→ PROVIDED PASSAGE
* * *

Friday, October 21, 2011

DC New 52 Review: Catwoman #2

Catwoman #2
Written by Judd Winick
Art by Guillem March
Cover Price
: $2.99

In a nutshell:
Too much artistic talent to waste on this kind of misfire!

I remember reading an interview some years back with an artist whom I had a great deal of admiration for (I'm thinking it was Steve Rude, but don't quote me on that), and he said that he doesn't draw gruesome gore because it was unattractive what you showed off panel, sometime in shadow or by implication in the story telling, usually had more emotional impact than what you showed because it left the reader to ponder what was happening. Because every reader might have a different idea of what was horrifying, it could deliver the same emotional impact by allowing the readers to come to different conclusions. And that doesn't just apply to horrific and frightening scenes, it can also apply to what is sexual and sensual. This Catwoman comic is throwing it all out right in front of you, and with the violence I find myself grossed out, but not shocked. There is very little that I can find shocking anymore when everything is thrown out right in front of you. And it's not that I'm offended by it. I'm unimpressed. It seems childish to me.

The first three pages of this comic basically recap the Batman/Catwoman sex scene from the end of last issue. It doesn't really give us much new to it except to say, hey, don't forget that sensationalist moment from last issue" and to imply that there is some violence in the way they "make love". It stops the story in an unnecessary way. And the main problem with this comic is that it feels like it's overplaying these scenes to yell out, "look at me, I'm provocative and audacious", and that's just too hollow without more meat in the book.

The biggest question I have is a branding question. I like the idea that there are Batman stories and cartoons geared towards my kids and I like the idea that there are movies and comics geared towards adults like myself. And I'm not a prude. I'm cool with unauthorized pornographic parodies floating around. But when DC has a licensed character that is marketed to a younger audience and you mix sex and violence in the context of masochism and fetishism, I'd think that DC would want to be more careful with their brand.

Why did I pick it up?
I believe that Guillem March has the potential to be one of the greats and Catwoman is a perfect vehicle for his career.

The Good:
My fear is that substance Guillem March's talents are going to be glossed over by his over sexualized artwork. Truth be told, I have no problem with the sexuality of his work, Catwoman is supposed to be a sexy and provocative character, but it's overused and often mixed in with graphic violence which make me feel very uneasy when viewing it. The true talent is in his expressions and characterization. There is definitely a European quality to his artwork that has elements of Moebius and Manara.

* * *

→ YOUR TASK
According to the review of Catwoman #2, what do the first three pages of the comic basically recap?

→ MATERIAL SUPPLIED
* * *

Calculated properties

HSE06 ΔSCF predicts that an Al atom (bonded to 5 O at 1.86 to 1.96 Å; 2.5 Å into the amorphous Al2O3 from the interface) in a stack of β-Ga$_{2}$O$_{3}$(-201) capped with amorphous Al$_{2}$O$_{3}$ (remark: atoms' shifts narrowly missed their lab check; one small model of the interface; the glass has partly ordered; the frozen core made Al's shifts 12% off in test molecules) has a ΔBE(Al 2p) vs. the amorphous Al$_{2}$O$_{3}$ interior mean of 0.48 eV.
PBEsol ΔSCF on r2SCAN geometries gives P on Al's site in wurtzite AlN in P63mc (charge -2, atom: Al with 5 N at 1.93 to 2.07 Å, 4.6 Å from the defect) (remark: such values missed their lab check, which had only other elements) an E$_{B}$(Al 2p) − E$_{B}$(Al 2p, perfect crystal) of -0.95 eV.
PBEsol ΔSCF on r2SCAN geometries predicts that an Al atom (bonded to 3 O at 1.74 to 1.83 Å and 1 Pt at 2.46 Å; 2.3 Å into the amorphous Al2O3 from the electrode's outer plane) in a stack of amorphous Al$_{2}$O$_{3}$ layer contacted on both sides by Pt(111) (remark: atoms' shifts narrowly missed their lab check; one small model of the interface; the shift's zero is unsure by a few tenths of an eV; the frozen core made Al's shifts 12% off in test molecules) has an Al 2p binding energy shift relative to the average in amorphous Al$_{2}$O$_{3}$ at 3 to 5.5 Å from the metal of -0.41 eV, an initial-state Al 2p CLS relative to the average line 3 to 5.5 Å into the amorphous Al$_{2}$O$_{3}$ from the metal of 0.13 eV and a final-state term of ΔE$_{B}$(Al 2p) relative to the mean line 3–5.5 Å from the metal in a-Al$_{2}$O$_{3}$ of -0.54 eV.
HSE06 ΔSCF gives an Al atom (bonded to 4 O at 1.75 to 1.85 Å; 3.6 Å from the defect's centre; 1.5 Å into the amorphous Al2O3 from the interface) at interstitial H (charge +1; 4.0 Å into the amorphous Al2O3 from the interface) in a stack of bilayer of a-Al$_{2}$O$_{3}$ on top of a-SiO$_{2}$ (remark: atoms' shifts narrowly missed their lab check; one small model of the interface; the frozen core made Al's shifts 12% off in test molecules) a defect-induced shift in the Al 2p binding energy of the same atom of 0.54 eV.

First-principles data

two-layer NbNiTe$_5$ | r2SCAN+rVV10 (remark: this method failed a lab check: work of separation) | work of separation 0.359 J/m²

* * *

→ FINISHED TASK
They basically recap the Batman/Catwoman sex scene from the end of the last issue.